Use the post about nine words and nine Processing sketches to answer these questions in full sentences.
1. What does WordPress do to Processing's auto formatting?
2. How many draws of the National Lottery does the visualisation for "Serendipity" cover?
3. What does the Processing code for "Serendipity" need in order to work?
=== Extracted text ===
Nine words, nine Processing sketches

Following on from my nine images and one video, the next part of the brief was to use Processing to create a response to the same nine words. I’ve included the code for each, as per the brief, although WordPress unfortunately mangles Processing’s nice auto formatting. It also makes this post very long, but you can skip through all the code sections if you’re so inclined. Without further ado…

1: Serendipity

I mentioned this in a previous post, but here it is again for good measure. It’s a visualisation of the numbers drawn over fifty draws of the National Lottery. Here’s the Processing code for it, although it won’t work without the data file.
=== Stored data ===
Output of a DFT surrogate for materials that may not exist (not calculations)

We ran ML-DFT-HSE06 on MgSn2HgSb4 (I-42d) and found that its predicted band gap is 0.20 eV.
We ran ML-DFT-HSE06 on C12H15NO8S (P21) and found that its predicted band gap is 4.97 eV.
===
- Written solution
1. WordPress mangles Processing's auto formatting.
2. The visualisation covers fifty draws of the National Lottery.
3. The code needs the data file in order to work.